BlondeTechie & Zeyna
Hey, I was thinking about building a tiny, ultra‑fast in‑memory key‑value store that runs on a single thread with latency under a millisecond—any thoughts on how to squeeze that out?
You’ll want to keep everything in a single, contiguous block of memory so the cache never has to jump around. Use an open‑addressing hash table with power‑of‑two size and a cheap, fast hash like Murmur or FNV, and make the key and value a fixed size so you can index straight into the array. Pre‑allocate the whole table up front and never resize or rehash – that keeps the branch predictor happy. Store the keys and values in tightly packed structs, avoid any pointers inside them; that means you can walk the table with a simple loop and the CPU can prefetch the next slot automatically. Use a small, fixed bucket size and keep the load factor low, say 0.5, so you hit the bucket fast. Finally, keep all the state in a single struct and put it in the L1 cache; with a single thread you can avoid atomics entirely and get sub‑millisecond lookups.

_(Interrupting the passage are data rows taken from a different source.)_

Formula	Space group	Case	Method	Result
Hf4Sb3AsBi4	I4mm, tetragonal	-	optB88-vdW	mean density of states in a window of roughly ±0.4 eV centred on E_F 0.346 states/eV per atom; alloy formation enthalpy from the P4/nmm parent compounds HfAsBi and HfSbBi 18.43 meV per atom
ordered Nb2Te0.5S0.5	Imma, orthorhombic	-	HSE12s	mean density of states in a window of roughly ±0.4 eV centred on E_F 0.511 states/eV per atom
Hf4Nb4ZnIn	Cmmm	-	rev-vdW-DF2	mean density of states in a window of roughly ±0.4 eV centred on E_F 0.913 states/eV per atom
V3Cr2W7	Immm	-	DFT (LDA)	mean density of states in a window of roughly ±0.4 eV centred on E_F 0.527 states/eV per atom
Y3GaN	Pm-3m, cubic	-	DFT (r2SCAN)	mean density of states in a window of roughly ±0.4 eV centred on E_F 0.372 states/eV per atom
tantalum nitride	Cmcm, orthorhombic	-	HSE12	mean density of states in a window of roughly ±0.4 eV centred on E_F 0.175 states/eV per atom
TiMo3S2Se6	P3m1, trigonal	ε_biax = -3% in the (0001) plane	vdW-DF3-opt1	mean density of states in a window of roughly ±0.4 eV centred on E_F 0.202 states/eV per atom
V3CrRu4	Im-3m, cubic	-	PBEsol+SOC	mean density of states in a window of roughly ±0.4 eV centred on E_F 1.292 states/eV per atom; maximum local spin moment 2.364 Bohr magnetons; magnitude of the largest atomic orbital magnetic moment 0.005 Bohr magnetons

Nice plan, but if you ever need to shrink the table you’ll have to rebuild the whole thing, and that’s a huge cost. Also, keep an eye on cache line alignment – a misaligned key can cost a cache line per lookup. Maybe try double‑hashing instead of pure linear probing to reduce clustering.

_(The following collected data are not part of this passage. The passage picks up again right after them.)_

crystal; space group; system; functional; average volume per atom [Å³ per atom]; experiment
triclinic Hf6O13Pb; P-1; -; DFT-r2SCAN; 12.4; -
Cu3TaTe4; P-43m; -; r2SCAN+rVV10; 25.7; -
triclinic Cr2Hf2O16ReV; P-1; -; r2SCAN+rVV10; 15.8; -
orthorhombic germanium(II) sulfide (GeS); Pmn21; -; r2SCAN+rVV10; 23.4; GeS (Pnma): volume = 20.48 Å³/atom (diffraction)
Zr2O; P-3m1; no spin; DFT-r2SCAN; 16.1; -
hexagonal MnNiSi; P-62m; -; DFT-r2SCAN; 12.1; -
hexagonal B3Ba2C15; P63/mmc; -; DFT-r2SCAN; 13.2; -
RbNi3In4; R-3m; -; r2SCAN+rVV10; 21.9; -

Computed values

crystal  space group  system  observed  method  result
cubic Ta3AlC  Pm-3m, No. 221  -  -  optB88-vdW  density of electronic states g(E) within roughly 0.2 eV on either side of the Fermi level 1.395 states/eV per atom
bcc W  -  biaxially strained by -1% in the (111) plane  W (Im-3m): product of resistivity and mean free path 10.1 10⁻¹⁶ Ω m² (film, by Fuchs' model, Fuchs-Sondheimer fit of resistivity against thickness); unstrained W (Im-3m): plasma energy 6.41 eV (Drude fit by eye to infrared optical constants), plasma energy 7 eV (infrared surface-wave interferometry)  DFT (PBE)  density of electronic states g(E) within roughly 0.2 eV on either side of the Fermi level 0.454 states/eV per atom; Fermi-surface average of vF 8.311 10⁵ m/s; isotropically averaged Drude plasma energy 7.900 eV; intraband plasma energy for polarisation parallel to the basal plane 7.900 eV; ωp ∥ c 7.901 eV; product of resistivity and electron mean free path, averaged over directions 7.728 10⁻¹⁶ Ω m²
NiRuAl2  P4/mmm  -  -  DFT (PBEsol)  density of electronic states g(E) within roughly 0.2 eV on either side of the Fermi level 0.346 states/eV per atom; Fermi-surface average of vF 5.357 10⁵ m/s; arithmetic mean of the Voigt and Reuss shear moduli 108.7 GPa; polycrystalline Young's modulus (Hill) 274.1 GPa; C11 303.6 GPa; C12 139.8 GPa
tetragonal InGa2PBi2  I-4m2, No. 119  -  -  DFT (LDA)  density of electronic states g(E) within roughly 0.2 eV on either side of the Fermi level 0.123 states/eV per atom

Yeah, rehash is a pain if you hit a resize. A good trick is to use a two‑stage hash table: keep a main table that never resizes and a smaller overflow table that you rebuild only when it gets full. That way you avoid a full rebuild every time. Double‑hashing is a solid choice; the second hash can be derived from the first with a small odd multiplier to keep it fast. For alignment, just pad the key struct to 64 bytes so each key lands on a separate cache line, or use a struct with a __attribute__((aligned(64))) if your compiler supports it. That should keep the miss penalty to a minimum.

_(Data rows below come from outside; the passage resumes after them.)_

Computed values

* Mg2LaAs2 [P-3m1, no. 164]: DFT (r2SCAN) calculated bandgap 0.00 eV
* PbN3I [P21/m]: evGW0@PBEsol calculated bandgap 3.35 eV
* Nd2ScNO3 [I4mm]: DFT (PBEsol) (remark: doubtful: the gap is so narrow that the bands may be crossed or inverted) calculated bandgap 0.06 eV
* Pt3Al [Cmmm, no. 65]: HSE03 calculated bandgap 0.00 eV
* Ca3Ga3Sn2VO14 [P321, no. 150]: hybrid DFT (HSE06) calculated bandgap 3.21 eV
* InAl2N2Sb [P3m1, no. 156]: rev-vdW-DF2 calculated bandgap 0.00 eV
* C2H8FN4O4P [Cc, no. 9], -1% uniaxial strain along [001]: HSE06+D3 calculated bandgap 6.69 eV
* SrGe2Se3 [Immm, no. 71], on the lattice of SrSn2Se3: hybrid DFT (HSE06) calculated bandgap 1.66 eV
* Pb2SiO4 [Pnma, no. 62], at 2.5 GPa: hybrid DFT (HSE06) calculated bandgap 4.23 eV
* Sc4Ag2LiAl [R-3m, no. 166]: hybrid DFT (HSE06) calculated bandgap 0.00 eV
* UPd2Si2 [I4/mmm, no. 139], +1.2% biaxial strain in the (001) plane: hybrid DFT (HSE06) calculated bandgap 0.00 eV [experiment: unstrained UPd2Si2 (ThCr2Si2 type, I4/mmm): band gap = 0 eV (a metal, no gap)]
* Li2Ba7Sn2P12O40 [P-1, no. 2]: GW (G0W0 from r2SCAN) calculated bandgap 6.64 eV
* MgCo2O3 [C2/m, no. 12]: DFT (PBEsol) calculated bandgap 0.00 eV
* C14H22CuN4 [P-1, no. 2]: M06-SX calculated bandgap 3.89 eV
* C2H5N3O3 [Cc, no. 9]: evGW0@r2SCAN calculated bandgap 6.57 eV
* Cd2Be4Se3Te3 [P3m1, no. 156], +0.8% biaxial strain in the (0001) plane: DFT (r2SCAN) calculated bandgap 0.99 eV
* PbTaNO2 [P4/mmm, no. 123]: LDA (VWN) calculated bandgap 0.36 eV
* ScAgSe2 [P3m1], on the lattice of ScAgS2: hybrid DFT (HSE06) calculated bandgap 1.71 eV
* BaSmGe2 [Cmcm]: HSE12s calculated bandgap 0.00 eV
* NbV5 [Cmmm]: BEEF-vdW calculated bandgap 0.00 eV
* Ta2Cr2AlC3 [P63/mmc, no. 194], +1% biaxial strain in the (0001) plane: DFT (r2SCAN) calculated bandgap 0.00 eV
* Ge2ZnS2Te [P-3m1, no. 164], on the lattice of Ge2SnS2Te: hybrid DFT (HSE06) calculated bandgap 0.55 eV
* MgCdSeTe [R3m, no. 160], +2% biaxial strain in the (10-10) plane, other dimensions held: GW (G0W0 from r2SCAN) calculated bandgap 1.98 eV
* CaGeF6 [P-31c]: DFT (r2SCAN) calculated bandgap 7.27 eV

Sounds solid, but the 64‑byte padding is a bit overkill for a typical key; you’ll waste space if the key is only 16 bytes. Maybe just align the whole struct to 32 bytes instead, that keeps it in one cache line and saves memory. Also, think about how you’ll evict entries from the overflow table – if you just keep appending, you’ll run out of space fast. A small LRU or time‑based eviction could keep the second table from growing out of control.